### Task statement
Copy out exactly the stretch of the listing below that begins at the line containing "O 4.147 13.971 23.845" and ends at the line containing "O 3.708 13.861 27.552", and copy nothing outside it.

### Material provided
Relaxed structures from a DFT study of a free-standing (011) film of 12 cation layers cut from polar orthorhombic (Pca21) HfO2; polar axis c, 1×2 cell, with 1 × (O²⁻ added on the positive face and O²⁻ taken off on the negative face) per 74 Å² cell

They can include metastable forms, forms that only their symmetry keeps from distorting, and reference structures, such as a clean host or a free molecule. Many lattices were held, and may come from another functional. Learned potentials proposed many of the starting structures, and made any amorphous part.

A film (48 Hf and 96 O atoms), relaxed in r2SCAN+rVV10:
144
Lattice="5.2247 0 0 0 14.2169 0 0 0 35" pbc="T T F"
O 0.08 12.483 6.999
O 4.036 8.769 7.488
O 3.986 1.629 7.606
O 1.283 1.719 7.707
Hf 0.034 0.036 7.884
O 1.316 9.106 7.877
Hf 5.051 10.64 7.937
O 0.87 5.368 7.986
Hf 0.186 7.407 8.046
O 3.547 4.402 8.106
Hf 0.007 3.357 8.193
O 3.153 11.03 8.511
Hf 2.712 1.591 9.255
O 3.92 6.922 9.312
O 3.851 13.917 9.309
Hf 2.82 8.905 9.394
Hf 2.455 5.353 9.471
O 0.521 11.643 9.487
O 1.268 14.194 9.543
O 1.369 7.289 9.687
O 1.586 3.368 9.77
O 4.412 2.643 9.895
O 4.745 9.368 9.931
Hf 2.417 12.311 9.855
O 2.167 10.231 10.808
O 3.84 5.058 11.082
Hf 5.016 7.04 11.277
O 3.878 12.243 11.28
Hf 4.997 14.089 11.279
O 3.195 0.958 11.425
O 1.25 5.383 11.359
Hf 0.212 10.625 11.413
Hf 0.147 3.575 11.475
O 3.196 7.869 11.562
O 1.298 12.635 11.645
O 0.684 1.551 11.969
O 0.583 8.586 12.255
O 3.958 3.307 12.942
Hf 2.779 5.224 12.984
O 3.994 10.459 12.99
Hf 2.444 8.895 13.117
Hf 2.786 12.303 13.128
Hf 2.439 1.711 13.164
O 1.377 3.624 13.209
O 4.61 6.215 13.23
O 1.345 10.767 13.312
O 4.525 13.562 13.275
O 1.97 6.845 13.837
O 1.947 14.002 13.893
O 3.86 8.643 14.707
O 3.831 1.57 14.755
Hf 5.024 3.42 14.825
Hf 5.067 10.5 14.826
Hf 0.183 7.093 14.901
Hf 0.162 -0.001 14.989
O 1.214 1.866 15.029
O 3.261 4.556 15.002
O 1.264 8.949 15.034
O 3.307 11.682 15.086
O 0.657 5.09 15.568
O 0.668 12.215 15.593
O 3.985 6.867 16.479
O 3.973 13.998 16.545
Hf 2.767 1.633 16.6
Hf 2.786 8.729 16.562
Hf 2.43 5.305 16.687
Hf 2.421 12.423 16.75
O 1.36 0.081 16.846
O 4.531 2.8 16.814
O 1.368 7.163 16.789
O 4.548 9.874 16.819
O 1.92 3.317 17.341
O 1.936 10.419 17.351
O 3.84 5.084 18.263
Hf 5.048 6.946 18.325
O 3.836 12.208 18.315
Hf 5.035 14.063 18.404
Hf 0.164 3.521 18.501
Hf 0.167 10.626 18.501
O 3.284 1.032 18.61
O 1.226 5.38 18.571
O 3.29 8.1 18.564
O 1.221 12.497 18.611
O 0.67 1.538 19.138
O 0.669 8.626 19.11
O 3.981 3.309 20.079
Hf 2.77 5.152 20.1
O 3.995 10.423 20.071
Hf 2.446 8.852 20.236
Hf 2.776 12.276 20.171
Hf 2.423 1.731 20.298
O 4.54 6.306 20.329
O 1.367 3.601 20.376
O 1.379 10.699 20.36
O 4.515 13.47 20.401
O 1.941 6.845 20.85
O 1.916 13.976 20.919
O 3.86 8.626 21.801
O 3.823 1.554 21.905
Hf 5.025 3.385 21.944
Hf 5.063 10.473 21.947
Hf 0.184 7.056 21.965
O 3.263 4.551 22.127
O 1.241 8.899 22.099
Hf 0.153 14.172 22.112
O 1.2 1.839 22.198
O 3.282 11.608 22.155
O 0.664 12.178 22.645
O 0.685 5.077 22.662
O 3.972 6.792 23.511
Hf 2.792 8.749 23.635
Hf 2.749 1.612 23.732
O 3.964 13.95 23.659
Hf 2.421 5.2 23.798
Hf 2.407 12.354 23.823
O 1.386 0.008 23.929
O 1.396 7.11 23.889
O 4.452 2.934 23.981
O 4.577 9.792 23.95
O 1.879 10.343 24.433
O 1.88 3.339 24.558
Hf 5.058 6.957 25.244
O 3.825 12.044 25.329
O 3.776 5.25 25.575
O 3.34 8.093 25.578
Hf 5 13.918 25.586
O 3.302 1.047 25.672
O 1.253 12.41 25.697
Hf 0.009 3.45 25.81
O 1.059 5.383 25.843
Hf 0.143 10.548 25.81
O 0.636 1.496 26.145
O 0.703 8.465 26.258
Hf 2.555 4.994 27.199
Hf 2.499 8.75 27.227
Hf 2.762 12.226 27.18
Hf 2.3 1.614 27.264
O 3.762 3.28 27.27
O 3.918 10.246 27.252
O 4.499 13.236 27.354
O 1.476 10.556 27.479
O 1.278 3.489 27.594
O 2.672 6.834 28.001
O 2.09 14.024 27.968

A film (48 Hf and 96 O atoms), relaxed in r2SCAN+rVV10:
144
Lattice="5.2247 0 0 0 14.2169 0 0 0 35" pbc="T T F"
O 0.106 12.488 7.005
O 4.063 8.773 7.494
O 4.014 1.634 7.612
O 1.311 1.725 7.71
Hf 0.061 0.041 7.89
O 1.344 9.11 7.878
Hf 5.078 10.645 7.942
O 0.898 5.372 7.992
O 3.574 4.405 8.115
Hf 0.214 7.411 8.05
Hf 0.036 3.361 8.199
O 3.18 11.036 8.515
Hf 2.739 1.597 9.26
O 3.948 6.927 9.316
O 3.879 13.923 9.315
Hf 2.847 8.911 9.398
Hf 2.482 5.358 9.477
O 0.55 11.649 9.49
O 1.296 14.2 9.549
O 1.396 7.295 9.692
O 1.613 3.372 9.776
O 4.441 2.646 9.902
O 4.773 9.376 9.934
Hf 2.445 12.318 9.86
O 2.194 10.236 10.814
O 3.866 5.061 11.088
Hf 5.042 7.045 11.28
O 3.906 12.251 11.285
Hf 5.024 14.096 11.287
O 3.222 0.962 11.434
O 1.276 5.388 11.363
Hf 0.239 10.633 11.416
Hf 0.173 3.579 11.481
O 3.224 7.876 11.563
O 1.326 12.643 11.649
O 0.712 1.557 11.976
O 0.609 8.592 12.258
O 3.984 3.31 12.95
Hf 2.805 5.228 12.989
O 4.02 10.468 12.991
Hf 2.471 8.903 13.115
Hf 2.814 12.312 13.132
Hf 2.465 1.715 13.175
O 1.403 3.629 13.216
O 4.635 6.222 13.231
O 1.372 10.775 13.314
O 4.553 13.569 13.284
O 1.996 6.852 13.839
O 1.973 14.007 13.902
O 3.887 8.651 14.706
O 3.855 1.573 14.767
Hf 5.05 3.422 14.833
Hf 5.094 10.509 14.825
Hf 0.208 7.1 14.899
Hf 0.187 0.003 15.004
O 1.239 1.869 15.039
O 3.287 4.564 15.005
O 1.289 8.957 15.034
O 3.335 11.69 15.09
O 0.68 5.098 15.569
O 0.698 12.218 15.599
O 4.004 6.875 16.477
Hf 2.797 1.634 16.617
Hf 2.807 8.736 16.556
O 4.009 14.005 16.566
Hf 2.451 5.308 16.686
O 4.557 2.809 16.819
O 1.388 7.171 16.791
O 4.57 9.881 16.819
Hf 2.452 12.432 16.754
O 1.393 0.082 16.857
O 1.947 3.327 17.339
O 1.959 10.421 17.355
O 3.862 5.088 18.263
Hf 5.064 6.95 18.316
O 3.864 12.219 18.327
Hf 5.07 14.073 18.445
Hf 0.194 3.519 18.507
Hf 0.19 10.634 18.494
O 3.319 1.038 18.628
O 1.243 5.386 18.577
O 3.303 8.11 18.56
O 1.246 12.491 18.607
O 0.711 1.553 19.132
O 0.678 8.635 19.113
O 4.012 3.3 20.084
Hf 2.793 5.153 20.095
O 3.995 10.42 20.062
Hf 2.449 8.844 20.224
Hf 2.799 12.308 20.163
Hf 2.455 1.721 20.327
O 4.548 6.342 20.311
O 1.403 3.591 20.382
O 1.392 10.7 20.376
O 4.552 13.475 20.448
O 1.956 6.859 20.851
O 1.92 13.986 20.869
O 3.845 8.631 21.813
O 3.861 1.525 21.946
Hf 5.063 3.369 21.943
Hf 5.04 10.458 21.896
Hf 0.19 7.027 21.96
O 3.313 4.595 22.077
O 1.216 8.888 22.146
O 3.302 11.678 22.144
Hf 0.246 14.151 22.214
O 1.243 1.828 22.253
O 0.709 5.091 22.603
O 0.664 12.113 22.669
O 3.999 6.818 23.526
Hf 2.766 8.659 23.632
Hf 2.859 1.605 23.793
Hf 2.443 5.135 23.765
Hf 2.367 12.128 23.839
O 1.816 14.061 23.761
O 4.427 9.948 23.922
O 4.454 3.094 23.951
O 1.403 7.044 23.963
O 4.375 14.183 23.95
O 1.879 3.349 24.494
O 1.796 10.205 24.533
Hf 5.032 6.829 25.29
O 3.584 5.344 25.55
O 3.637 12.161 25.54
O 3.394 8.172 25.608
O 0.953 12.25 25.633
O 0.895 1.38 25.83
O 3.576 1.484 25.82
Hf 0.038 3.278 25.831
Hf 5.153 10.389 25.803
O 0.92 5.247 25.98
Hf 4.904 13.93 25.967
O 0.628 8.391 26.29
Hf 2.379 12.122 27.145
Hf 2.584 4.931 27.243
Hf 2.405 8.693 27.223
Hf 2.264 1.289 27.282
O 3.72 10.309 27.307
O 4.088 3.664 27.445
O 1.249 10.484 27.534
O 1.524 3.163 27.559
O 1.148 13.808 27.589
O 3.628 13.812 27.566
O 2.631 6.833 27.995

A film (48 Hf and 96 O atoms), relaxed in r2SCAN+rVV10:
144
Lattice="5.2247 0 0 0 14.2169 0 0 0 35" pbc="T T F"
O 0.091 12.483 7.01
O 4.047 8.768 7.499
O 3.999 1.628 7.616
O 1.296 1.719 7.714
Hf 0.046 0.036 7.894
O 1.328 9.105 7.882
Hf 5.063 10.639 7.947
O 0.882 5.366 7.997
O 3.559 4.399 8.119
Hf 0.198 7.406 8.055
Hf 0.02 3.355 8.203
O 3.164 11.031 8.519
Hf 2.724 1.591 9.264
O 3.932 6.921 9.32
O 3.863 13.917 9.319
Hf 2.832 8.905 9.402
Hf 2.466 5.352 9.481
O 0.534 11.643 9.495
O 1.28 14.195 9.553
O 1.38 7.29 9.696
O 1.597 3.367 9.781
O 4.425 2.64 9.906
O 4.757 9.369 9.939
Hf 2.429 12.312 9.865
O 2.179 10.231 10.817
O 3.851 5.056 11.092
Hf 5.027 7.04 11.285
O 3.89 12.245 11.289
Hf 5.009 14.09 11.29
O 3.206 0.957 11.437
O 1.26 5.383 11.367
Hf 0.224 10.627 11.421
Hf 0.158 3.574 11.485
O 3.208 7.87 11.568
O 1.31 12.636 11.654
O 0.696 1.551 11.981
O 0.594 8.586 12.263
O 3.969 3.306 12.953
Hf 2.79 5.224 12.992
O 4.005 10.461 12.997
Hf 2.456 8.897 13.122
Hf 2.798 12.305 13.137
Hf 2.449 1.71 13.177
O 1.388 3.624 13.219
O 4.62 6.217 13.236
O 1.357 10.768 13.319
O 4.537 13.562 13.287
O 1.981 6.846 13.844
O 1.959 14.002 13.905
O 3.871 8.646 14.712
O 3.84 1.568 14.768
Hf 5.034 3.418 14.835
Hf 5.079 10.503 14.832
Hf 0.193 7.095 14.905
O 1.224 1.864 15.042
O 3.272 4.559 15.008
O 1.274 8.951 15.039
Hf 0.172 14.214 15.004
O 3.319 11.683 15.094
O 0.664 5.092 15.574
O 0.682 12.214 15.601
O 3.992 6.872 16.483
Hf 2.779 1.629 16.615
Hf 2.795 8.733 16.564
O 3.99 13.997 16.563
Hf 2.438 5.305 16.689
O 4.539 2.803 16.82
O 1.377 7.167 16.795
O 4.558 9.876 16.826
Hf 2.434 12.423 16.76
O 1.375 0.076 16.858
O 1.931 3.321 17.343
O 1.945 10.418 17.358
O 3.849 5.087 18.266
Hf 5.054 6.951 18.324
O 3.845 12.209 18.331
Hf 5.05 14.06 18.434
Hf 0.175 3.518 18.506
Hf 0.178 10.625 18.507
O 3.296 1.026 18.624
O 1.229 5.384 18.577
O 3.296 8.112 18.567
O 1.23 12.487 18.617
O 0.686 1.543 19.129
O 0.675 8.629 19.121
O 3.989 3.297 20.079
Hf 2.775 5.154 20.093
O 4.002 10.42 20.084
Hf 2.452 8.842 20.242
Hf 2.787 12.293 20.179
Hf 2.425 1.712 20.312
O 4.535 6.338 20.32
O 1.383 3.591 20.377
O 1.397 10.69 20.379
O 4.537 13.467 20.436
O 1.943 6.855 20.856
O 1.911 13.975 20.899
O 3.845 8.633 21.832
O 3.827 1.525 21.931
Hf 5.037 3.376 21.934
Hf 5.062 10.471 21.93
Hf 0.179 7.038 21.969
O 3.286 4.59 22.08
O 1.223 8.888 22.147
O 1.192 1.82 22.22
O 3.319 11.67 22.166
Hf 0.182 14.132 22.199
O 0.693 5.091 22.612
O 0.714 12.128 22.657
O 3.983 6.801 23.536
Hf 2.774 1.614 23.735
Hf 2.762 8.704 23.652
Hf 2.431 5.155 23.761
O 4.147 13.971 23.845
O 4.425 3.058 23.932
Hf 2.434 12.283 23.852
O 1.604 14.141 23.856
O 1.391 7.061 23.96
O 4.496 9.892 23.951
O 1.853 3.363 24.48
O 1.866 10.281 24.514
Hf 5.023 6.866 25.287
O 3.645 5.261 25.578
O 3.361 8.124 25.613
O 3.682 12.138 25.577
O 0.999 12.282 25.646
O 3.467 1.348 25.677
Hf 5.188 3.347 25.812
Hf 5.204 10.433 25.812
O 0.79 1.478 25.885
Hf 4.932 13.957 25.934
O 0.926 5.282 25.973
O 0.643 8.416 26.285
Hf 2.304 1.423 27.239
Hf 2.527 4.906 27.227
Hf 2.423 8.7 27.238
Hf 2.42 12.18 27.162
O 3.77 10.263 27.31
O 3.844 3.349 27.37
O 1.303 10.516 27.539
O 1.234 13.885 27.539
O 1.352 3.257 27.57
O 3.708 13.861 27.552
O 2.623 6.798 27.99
--
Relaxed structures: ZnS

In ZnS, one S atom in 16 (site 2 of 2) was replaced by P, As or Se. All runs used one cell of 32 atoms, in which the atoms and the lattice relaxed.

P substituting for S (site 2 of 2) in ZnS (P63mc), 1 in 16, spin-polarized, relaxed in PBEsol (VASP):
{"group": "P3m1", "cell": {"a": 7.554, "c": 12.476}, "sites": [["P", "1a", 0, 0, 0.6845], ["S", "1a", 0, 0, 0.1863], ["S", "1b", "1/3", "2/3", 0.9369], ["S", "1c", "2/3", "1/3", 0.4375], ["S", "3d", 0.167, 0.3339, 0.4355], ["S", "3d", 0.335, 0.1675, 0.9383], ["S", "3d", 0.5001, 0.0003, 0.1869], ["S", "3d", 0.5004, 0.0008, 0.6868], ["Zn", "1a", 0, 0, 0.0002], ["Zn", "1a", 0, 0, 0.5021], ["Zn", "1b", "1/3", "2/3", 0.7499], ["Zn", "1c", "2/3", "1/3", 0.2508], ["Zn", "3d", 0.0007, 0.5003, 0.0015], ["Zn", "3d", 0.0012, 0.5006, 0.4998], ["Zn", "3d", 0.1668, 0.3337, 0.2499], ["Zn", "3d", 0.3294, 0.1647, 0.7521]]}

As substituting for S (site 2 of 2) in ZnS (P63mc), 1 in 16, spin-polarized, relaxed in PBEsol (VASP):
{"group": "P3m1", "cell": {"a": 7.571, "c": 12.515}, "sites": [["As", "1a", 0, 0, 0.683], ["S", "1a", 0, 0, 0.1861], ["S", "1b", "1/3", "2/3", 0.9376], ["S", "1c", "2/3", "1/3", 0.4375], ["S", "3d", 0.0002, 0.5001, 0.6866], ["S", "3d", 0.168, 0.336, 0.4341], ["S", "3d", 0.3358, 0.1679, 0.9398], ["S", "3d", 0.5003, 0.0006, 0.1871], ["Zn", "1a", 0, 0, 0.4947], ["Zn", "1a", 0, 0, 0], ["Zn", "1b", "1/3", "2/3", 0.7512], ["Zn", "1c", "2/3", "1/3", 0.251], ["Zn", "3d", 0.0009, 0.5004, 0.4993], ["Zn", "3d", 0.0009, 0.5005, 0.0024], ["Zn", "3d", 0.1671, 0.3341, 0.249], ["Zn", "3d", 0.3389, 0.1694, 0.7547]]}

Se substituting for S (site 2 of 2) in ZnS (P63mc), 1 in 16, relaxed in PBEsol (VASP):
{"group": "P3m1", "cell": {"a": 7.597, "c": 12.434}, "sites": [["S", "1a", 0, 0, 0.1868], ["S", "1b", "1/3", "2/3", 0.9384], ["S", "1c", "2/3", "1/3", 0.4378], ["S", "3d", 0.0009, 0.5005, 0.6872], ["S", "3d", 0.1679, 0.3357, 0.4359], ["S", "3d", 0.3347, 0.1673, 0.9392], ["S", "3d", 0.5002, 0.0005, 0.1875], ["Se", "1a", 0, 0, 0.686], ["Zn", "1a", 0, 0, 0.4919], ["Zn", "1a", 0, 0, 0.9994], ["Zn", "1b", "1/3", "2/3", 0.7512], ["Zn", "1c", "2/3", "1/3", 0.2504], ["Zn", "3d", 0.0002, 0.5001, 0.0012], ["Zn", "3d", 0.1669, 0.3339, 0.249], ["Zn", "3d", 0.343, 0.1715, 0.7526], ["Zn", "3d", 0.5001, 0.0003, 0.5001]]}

### Answer
O 4.147 13.971 23.845
O 4.425 3.058 23.932
Hf 2.434 12.283 23.852
O 1.604 14.141 23.856
O 1.391 7.061 23.96
O 4.496 9.892 23.951
O 1.853 3.363 24.48
O 1.866 10.281 24.514
Hf 5.023 6.866 25.287
O 3.645 5.261 25.578
O 3.361 8.124 25.613
O 3.682 12.138 25.577
O 0.999 12.282 25.646
O 3.467 1.348 25.677
Hf 5.188 3.347 25.812
Hf 5.204 10.433 25.812
O 0.79 1.478 25.885
Hf 4.932 13.957 25.934
O 0.926 5.282 25.973
O 0.643 8.416 26.285
Hf 2.304 1.423 27.239
Hf 2.527 4.906 27.227
Hf 2.423 8.7 27.238
Hf 2.42 12.18 27.162
O 3.77 10.263 27.31
O 3.844 3.349 27.37
O 1.303 10.516 27.539
O 1.234 13.885 27.539
O 1.352 3.257 27.57
O 3.708 13.861 27.552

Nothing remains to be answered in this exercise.